ESSAY
Old Hickory's Advice
by John Fite Rebrovick
“I now address you with the fondness of a father’s heart,” wrote President Andrew Jackson to his son in 1834, “how careful then ought you to be to shun all bad company, or to engage in any dissipation whatever and particularly intoxication…You must, to get thro’ life well, practice industry with economy….Nothing can be more disgraceful than the charge truly made that he has promised to pay money at a certain day, and violating that promise. Our real wants are but few, our imaginary wants many, which never ought to be gratified by creating a debt to supply them.”
But, as Jackson’s biographer Marquis James points out, repayment of the $5,000 note in question “which Andrew, junior, had promised to pay on January 1, 1835, was not met. It began to draw interest at six per cent.”
In this manner and through many other lapses of judgment, Andrew Jackson Jr. undid in a few years the estate that his father had worked a lifetime to build out of nothing. When the old General died in 1845, the hero of New Orleans and proprietor of the beautiful Hermitage plantation outside Nashville was virtually bankrupt.
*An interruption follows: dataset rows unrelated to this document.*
According to PW91, a sheet of Pt3Se4S2 has an ionization energy of 5.94 eV.
According to LDA, a neutral vacancy on the W sublattice (V_{W}) in a sheet of tantalum tungsten sulfide TaWS4 (36-atom cell) has a density of states within about 0.4 eV of the Fermi level of 0.481 states/eV per atom.
According to PBEsol, a (10-10)-oriented surface of wurtzite AlAs [P6_3mc] (6.9 Å film) has a surface energy of 0.70 J/m².
According to PET-OMAD-S (machine-learned potential), LaScGe2Si2 [P2] has a formation energy of -0.49 eV per atom.
According to HSE06, InGa2PAs2 [P3m1] has a calculated widest gap near the Fermi level of 0.922 eV and a calculated gap between filled and empty levels of 0.922 eV.
At the LDA level, a sheet of VS2 [R-3m] (1 layer) (remark: doubtful: it includes the strain energy of another functional's geometry) shows a formation energy of -1.00 eV per atom.
According to PET-MAD-S 1.6 (machine-learned potential), a neutral vacancy on the As sublattice (V_{As}) in RuAsP [Pmn2_1] (24-atom cell, from the pure elements) has a formation energy of 2.49 eV.
According to r2SCAN, InAlPSb [R3m] has a calculated widest gap near the Fermi level of 0.535 eV and a calculated gap between filled and empty levels of 0.535 eV.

amorphous SiO2 with 2.1 OSiMe3 and 2.1 OH per nm², O atom (in C2H4O2; bonded to H and C; donating an H bond to O) of reacted acetic acid (turned into C3H7O2 (with CH3 from the slab, on Si)), coverage 0.69 per nm² / PBEsol ΔSCF on r2SCAN+rVV10 geometries (remark: its lab check passed, but had no case like this; one small patch, and a learned potential made the glass; the surface is metastable, as it has a lower form; other products may be lower) / oxygen 1s ionisation energy referred to the adsorbate-free surface's vacuum level after calibration against a single measured line: 537.24 eV / O 1s BE shift from the substrate signal: -0.30 eV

So it goes, shirtsleeves to shirtsleeves in three generations as was said of Joe Biden’s family during the 2008 election, Biden’s own grandfather having built a fortune which his father dissipated. It is a story often repeated in the American dream.
It is a story through which we collectively seem to be living now, we Baby-Boomers. Our parents pulled the country up by the bootstraps after the Great Depression, fought and won the most horrific and far-reaching of wars, and built a great plantation of prosperity and security and freedom on the North American continent for the generations to come and as an inspiration for enslaved peoples worldwide to emulate, the “shining city on a hill” which Ronald Reagan cherished and reinvigorated, if temporarily.
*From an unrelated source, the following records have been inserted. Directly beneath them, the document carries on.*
First-principles data

VCl3 (vanadium trichloride) (P-31m, trigonal), point defect Cu_i×, 24 atoms per supercell
functional: MS1
total spin moment per cell: 13 Bohr magnetons
maximum local spin moment: 2.026 Bohr magnetons

AlInN4ScY (P2/m, monoclinic), point defect V_Sc×, 32 atoms per supercell
functional: WC
remark: doubtful: the moment doesn't fit the electron count, so bands are partly filled on this k-mesh
total spin moment per cell: 2.752 Bohr magnetons
maximum local spin moment: 0.320 Bohr magnetons

AlGa3Se3Te (P3m1, trigonal), point defect V_Al× (next to 1 Ga and 3 Te), 64 atoms per supercell
functional: GAM
remark: doubtful: the moment doesn't fit the electron count, so bands are partly filled on this k-mesh
total spin moment per cell: 0.594 Bohr magnetons
maximum local spin moment: 0.103 Bohr magnetons

Cd3Mg2Te6Zn (P-4m2, tetragonal), point defect V_Mg×, 24 atoms per supercell
functional: r²SCAN
remark: doubtful: the moment doesn't fit the electron count, so bands are partly filled on this k-mesh
total spin moment per cell: 1.856 Bohr magnetons
maximum local spin moment: 0.258 Bohr magnetons

delafossite AgAlO2 (R-3m), Co substituting for Ag, 1 in 7
functional: PBEsol+SOC
total spin moment per cell: 1.995 Bohr magnetons
maximum local spin moment: 1.945 Bohr magnetons
maximum absolute local orbital moment: 0.036 Bohr magnetons

MoNbSeTe3 (P3m1, trigonal), vanadium atom occupying a niobium lattice site, 1 of 4 replaced
functional: HSE12
total spin moment per cell: 2.001 Bohr magnetons
maximum local spin moment: 2.053 Bohr magnetons

ordered AlP0.5Sb0.5 (I-42d, tetragonal), point defect Sn_Sb, 1 of 16 replaced
functional: r²SCAN
total spin moment per cell: 1 Bohr magnetons
maximum local spin moment: 0.164 Bohr magnetons

AsCdNTh (R-3m, rhombohedral), point defect S_N, 1 of 8 replaced
functional: r2SCAN+D4
total spin moment per cell: 1 Bohr magnetons
maximum local spin moment: 0.061 Bohr magnetons

Ba3O9SrTa2 (P-3m1, trigonal), point defect Rb_Ba (12-fold site), 16.7% Rb substitution
functional: rev-vdW-DF2
remark: doubtful
total spin moment per cell: 0.500 Bohr magnetons
maximum local spin moment: 0.066 Bohr magnetons

monoclinic hafnium(IV) oxide, point defect Mg_Hf, 25% Mg substitution
functional: r2SCAN+SOC
total spin moment per cell: 1.999 Bohr magnetons
maximum local spin moment: 0.612 Bohr magnetons
maximum absolute local orbital moment: 0.003 Bohr magnetons

cubic CaSiO3 perovskite (Pm-3m), Hf substituting for Ca, 1 in 8
functional: r²SCAN
total spin moment per cell: 1.926 Bohr magnetons
maximum local spin moment: 1.071 Bohr magnetons

PbSe2 (I4/mcm), V substituting for Pb, 12.5% V
functional: r²SCAN
total spin moment per cell: 3 Bohr magnetons
maximum local spin moment: 2.557 Bohr magnetons

Cs2F7Pa (C2/c, monoclinic), point defect H_i×, 40 atoms per supercell
functional: PBEsol
total spin moment per cell: 1 Bohr magnetons

CuIn2LiSe4 (I-42m, tetragonal), point defect V_In×, 32 atoms per supercell
functional: PBEsol+D3
remark: doubtful
total spin moment per cell: 0.163 Bohr magnetons
maximum local spin moment: 0.012 Bohr magnetons

Br6PbRb4 (R-3c, rhombohedral), point defect V_Rb× (6-fold site), 44 atoms per supercell
functional: LDA
total spin moment per cell: 0.990 Bohr magnetons
maximum local spin moment: 0.072 Bohr magnetons

BaSr2ZnF8 (P2/m), neutral F vacancy (3-fold site), 36-atom cell
functional: r2SCAN+rVV10
total spin moment per cell: 1 Bohr magnetons
maximum local spin moment: 0.158 Bohr magnetons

But like Andrew Jackson Jr., we have inherited the prize without the struggle and thus unappreciative of what it cost, we have squandered it. We have embraced the dissipation and intoxication against which Jackson warned and we have made a mess of it. We borrow more and more, and it is questionable whether indeed we can pay the notes already outstanding, literally and figuratively.
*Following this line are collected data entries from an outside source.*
DFT results

Calculations on the CaGaGeH (11-20) surface (P3m1) (thickness t = 4.2 Å) with LAK yield an EA of 3.45 eV.
Calculations on ordered Cd₀.₂₅Hg₀.₇₅Te (P-43m) with DFT-r2SCAN yield a unit-cell parameter a of 6.574 Å.
With MACE-MPA-0 (machine-learned potential), we obtain for Co₂ZnSn (P4/mmm) a lowest zone-center optical phonon frequency (negative if imaginary) of 131.2 cm^-1.
Calculations on the (11-20) surface of CoAg (P-6m2) (8.1 Å film) with DFT-PBE yield a specific surface energy of 0.88 J m-2.
With DFT-PBEsol, we obtain for the CdMnTe₂ (11-20) surface (P-3m1) (thickness t = 4.1 Å) a specific surface energy of 0.16 J m-2.
With DFT-r2SCAN, we obtain for Rb₂PtI₆ (Fm-3m) a unit-cell parameter a of 11.38 Å, a crystallographic density D_x of 5.088 g/cm³, an avg. NN distance r_NN of 2.989 Å and a minimum interatomic distance of 2.694 Å. When Rb2PtI6 (Fm-3m) is measured, a = 11.217 Å (diffraction).
Calculations on WGeSi (Cm) with PET-OMat-S (machine-learned potential) yield a lowest zone-center optical phonon frequency (negative if imaginary) of 133.6 cm^-1.
Calculations on beta-GaS with r2SCAN+D3(BJ) yield a computed min. direct gap of 2.080 eV. When it is measured, the smallest direct gap is 3.05 eV.
Calculations on KY2CuS4 (Cmcm) with HSEsol yield a computed largest energy gap near the Fermi level of 1.817 eV and a computed gap between the highest occupied and lowest unoccupied levels of 1.817 eV.
Calculations on the (001) surface of pyrite-type NiS2 (Pa-3) (8.3 Å film) with DFT-PBEsol yield a DOS within ~0.2 eV of E_F of 0.635 states/eV per atom.
Calculations on Sr₂CaF₆ (P-3m1) with DFT (LDA) yield a unit-cell parameter a of 3.933 Å, a lattice parameter c of 9.601 Å, a crystallographic density D_x of 4.252 g/cm³, an avg. NN distance r_NN of 2.365 Å and a minimum interatomic distance of 2.278 Å.
Calculations on a neutral vacancy on the Ge sublattice (next to 1 Ge and 3 Si) in Ge₂Si (P3m1) (24-site supercell) with DFT-r2SCAN (remark: doubtful) yield a maximum host-atom displacement of 2.265 Å.
Calculations on Te substituting for Se (site 2 of 5) in ordered HfSnS₁.₅Se₂.₅ (Pm) (substituted fraction x = 1/10) with PET-OMat-S+D3(BJ) (machine-learned potential) yield an energy of substitution of 0.61 eV.
Calculations on a (110) slab of CoFe (ca. 12 Å thick, outermost iron exchanged for platinum) with DFT-PBE yield a computed E_g of 0.00 eV.
With HSEsol, we obtain for ordered Sn₀.₅Si₀.₅O₂ (Pmmm) a computed E_g of 3.53 eV.
With r2SCAN+D3(BJ), we obtain for ordered GaSe₀.₂₅S₀.₇₅ (Cm) a unit-cell parameter a of 15.77 Å, a lattice constant b of 3.631 Å, a lattice parameter c of 6.283 Å, a crystallographic density D_x of 4.230 g/cm³, an avg. NN distance r_NN of 2.347 Å and an angle β between the conventional lattice vectors a and c of 97.55 °.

I believe that America is at a great turning point. Which way we’re going to turn, I do not know. But I am certain of one thing: It is not through weakness that we will turn back to the greatness that a man like Andrew Jackson embodied. The wisdom he tried to impart to his son was not lightly won. Andrew Jr. blew his father’s legacy by ignoring his warnings. We should not, individually or collectively. It is time to practice industry and economy, to be strong in our defense of our Constitution and its most precious bequest, the Bill of Rights.